**Exercise description**
Of all the entries below, retype only the lines from the one with "## Mg3Ge2 [P43212]" through the one with "0.250 states/eV per atom", exactly as they appear.

[Stored data]
^^^^^^^^
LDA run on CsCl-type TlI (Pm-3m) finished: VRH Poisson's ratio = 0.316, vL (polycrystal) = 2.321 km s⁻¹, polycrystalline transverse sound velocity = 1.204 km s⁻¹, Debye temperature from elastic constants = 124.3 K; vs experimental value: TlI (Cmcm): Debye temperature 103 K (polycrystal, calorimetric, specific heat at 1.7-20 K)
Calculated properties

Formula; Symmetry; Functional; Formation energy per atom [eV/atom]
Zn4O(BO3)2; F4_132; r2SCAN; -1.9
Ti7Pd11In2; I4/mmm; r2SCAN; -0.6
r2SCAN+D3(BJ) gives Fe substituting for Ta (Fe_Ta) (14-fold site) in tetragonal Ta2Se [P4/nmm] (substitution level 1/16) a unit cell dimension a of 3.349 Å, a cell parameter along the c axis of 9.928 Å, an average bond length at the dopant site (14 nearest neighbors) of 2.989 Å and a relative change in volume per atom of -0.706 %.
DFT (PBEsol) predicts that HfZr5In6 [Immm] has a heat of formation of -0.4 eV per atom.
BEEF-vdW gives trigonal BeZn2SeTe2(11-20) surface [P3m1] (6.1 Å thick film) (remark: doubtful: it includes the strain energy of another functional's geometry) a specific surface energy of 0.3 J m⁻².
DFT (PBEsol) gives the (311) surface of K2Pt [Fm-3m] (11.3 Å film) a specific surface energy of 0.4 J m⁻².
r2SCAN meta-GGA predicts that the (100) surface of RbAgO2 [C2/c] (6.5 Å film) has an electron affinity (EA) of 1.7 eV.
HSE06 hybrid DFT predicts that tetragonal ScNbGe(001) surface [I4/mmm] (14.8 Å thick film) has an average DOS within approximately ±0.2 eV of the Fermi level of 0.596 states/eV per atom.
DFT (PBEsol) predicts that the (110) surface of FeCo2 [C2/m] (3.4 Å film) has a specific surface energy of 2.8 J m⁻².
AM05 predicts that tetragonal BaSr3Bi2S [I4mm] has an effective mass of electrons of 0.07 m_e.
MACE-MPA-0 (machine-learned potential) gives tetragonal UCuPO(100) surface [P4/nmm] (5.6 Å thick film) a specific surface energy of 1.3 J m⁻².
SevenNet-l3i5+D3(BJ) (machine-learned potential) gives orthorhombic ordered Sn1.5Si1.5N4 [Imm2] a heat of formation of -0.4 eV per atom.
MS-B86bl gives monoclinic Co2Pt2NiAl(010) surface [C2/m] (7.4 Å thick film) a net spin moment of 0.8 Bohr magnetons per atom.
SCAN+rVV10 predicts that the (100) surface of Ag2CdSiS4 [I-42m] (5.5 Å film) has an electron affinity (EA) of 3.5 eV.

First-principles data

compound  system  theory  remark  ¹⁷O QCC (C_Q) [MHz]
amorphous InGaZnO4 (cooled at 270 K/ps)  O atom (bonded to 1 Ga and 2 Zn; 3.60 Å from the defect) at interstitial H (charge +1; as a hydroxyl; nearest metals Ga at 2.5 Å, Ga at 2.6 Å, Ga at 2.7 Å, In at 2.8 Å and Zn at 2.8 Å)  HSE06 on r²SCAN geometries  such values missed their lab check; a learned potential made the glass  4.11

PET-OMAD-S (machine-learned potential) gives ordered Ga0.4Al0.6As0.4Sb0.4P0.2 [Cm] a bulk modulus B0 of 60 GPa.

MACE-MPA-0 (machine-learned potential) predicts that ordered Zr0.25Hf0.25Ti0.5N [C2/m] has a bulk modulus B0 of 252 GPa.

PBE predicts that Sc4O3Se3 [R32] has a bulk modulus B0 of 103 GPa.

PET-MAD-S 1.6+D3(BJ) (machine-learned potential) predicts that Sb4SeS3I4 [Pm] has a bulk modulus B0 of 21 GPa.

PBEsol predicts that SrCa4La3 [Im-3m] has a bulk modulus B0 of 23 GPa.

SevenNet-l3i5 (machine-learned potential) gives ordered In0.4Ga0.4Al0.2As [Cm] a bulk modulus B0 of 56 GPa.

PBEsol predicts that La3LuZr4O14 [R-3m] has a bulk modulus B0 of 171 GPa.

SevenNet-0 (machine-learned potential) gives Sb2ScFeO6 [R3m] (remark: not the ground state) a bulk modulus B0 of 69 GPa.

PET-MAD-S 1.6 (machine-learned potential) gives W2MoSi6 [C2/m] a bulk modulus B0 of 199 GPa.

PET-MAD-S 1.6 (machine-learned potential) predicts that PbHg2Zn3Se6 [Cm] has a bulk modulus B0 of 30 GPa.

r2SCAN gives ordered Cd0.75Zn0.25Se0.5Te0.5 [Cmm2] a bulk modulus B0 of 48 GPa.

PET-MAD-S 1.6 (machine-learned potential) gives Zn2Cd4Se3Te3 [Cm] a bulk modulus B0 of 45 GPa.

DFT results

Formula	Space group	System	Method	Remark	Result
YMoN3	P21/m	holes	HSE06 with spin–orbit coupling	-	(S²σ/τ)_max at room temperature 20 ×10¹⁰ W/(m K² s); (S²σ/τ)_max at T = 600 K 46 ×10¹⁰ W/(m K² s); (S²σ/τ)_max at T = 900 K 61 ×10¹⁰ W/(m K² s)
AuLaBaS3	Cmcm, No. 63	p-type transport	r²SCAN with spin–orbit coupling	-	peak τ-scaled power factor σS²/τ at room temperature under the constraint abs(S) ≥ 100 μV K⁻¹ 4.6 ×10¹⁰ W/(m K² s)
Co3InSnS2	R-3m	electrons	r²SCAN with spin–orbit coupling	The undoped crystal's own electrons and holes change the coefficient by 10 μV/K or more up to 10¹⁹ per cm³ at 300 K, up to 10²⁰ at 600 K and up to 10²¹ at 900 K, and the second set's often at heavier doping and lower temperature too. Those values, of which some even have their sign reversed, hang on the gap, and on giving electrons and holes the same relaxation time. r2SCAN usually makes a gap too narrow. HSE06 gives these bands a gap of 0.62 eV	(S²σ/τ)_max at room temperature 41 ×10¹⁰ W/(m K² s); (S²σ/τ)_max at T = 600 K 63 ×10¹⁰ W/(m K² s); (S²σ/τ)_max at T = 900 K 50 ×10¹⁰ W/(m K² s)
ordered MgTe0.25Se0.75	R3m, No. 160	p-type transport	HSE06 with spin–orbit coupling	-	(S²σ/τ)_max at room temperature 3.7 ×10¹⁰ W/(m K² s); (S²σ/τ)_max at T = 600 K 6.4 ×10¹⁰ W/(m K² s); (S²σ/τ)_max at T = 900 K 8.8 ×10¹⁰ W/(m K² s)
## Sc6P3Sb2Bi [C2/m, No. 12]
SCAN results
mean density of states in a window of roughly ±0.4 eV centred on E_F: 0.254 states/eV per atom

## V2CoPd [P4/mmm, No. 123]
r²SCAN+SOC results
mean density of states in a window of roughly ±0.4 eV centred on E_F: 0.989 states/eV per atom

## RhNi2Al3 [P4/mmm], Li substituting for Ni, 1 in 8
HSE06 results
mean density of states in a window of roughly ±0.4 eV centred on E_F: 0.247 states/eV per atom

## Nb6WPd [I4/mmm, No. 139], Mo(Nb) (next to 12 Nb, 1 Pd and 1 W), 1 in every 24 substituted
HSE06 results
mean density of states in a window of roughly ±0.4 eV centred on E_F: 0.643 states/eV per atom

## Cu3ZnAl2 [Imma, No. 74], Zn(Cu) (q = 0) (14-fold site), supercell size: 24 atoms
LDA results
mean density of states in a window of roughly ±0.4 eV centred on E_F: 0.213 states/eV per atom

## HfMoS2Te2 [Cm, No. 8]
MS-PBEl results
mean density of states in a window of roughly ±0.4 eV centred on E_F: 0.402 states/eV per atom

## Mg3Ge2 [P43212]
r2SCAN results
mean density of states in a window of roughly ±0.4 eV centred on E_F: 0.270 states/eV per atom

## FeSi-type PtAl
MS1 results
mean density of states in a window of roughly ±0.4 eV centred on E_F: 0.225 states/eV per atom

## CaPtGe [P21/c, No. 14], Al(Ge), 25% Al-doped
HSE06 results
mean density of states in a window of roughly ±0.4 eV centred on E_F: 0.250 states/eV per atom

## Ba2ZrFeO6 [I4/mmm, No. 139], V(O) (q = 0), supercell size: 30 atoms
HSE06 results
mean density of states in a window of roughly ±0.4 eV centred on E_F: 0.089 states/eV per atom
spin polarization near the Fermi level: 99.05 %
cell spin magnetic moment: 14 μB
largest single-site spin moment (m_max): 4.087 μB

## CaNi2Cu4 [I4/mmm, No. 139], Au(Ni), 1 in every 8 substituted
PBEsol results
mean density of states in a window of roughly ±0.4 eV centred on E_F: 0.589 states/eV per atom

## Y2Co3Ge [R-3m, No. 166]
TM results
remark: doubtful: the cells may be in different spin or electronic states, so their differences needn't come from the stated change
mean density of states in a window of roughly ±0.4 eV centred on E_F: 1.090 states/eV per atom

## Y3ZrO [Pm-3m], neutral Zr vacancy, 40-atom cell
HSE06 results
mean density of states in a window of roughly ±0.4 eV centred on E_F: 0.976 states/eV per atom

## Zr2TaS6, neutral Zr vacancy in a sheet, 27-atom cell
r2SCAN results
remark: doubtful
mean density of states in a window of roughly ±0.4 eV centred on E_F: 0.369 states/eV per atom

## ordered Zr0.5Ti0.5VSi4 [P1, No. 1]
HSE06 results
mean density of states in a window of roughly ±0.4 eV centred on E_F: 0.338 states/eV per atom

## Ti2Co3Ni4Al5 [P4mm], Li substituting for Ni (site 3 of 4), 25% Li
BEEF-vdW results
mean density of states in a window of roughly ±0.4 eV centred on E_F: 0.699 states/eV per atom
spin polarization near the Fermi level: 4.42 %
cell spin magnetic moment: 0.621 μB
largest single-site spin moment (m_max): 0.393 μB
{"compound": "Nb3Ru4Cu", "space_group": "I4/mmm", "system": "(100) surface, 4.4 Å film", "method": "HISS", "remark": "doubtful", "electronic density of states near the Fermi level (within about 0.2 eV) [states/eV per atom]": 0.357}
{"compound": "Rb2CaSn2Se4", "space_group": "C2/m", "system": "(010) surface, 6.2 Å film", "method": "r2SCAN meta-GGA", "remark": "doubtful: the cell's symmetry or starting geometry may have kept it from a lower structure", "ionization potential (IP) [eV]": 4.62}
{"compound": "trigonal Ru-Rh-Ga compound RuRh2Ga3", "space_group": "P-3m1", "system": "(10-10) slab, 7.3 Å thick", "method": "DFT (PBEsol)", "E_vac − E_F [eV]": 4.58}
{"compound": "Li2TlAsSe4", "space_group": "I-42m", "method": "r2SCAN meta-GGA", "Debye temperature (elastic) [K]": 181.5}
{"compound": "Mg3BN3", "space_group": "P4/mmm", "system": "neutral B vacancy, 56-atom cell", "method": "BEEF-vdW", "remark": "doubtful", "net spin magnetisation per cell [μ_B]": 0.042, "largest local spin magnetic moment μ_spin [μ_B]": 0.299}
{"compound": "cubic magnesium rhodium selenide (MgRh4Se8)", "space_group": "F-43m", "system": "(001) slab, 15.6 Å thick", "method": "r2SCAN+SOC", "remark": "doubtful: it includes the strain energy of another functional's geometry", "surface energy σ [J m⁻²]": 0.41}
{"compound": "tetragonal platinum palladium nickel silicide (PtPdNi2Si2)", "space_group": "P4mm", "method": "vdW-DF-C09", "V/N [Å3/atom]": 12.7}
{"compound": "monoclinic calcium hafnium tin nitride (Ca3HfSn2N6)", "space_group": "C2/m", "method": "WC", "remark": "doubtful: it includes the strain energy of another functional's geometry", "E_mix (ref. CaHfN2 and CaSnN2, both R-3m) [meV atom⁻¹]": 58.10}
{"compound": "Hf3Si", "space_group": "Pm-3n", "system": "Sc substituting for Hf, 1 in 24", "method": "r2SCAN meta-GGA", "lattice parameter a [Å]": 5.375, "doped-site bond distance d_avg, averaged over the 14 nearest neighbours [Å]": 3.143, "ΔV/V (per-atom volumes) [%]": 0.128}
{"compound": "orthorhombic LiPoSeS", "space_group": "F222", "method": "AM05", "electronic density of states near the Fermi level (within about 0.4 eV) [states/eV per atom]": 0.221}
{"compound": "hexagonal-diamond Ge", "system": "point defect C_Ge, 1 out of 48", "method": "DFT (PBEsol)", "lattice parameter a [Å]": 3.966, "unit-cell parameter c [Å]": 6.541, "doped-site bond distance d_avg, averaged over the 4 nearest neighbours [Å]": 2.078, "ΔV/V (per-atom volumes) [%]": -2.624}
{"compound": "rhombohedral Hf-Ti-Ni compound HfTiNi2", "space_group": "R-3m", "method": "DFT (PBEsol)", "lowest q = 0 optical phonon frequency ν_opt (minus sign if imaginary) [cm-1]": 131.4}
^^^^^^^^
**Solved problem**
## Mg3Ge2 [P43212]
r2SCAN results
mean density of states in a window of roughly ±0.4 eV centred on E_F: 0.270 states/eV per atom

## FeSi-type PtAl
MS1 results
mean density of states in a window of roughly ±0.4 eV centred on E_F: 0.225 states/eV per atom

## CaPtGe [P21/c, No. 14], Al(Ge), 25% Al-doped
HSE06 results
mean density of states in a window of roughly ±0.4 eV centred on E_F: 0.250 states/eV per atom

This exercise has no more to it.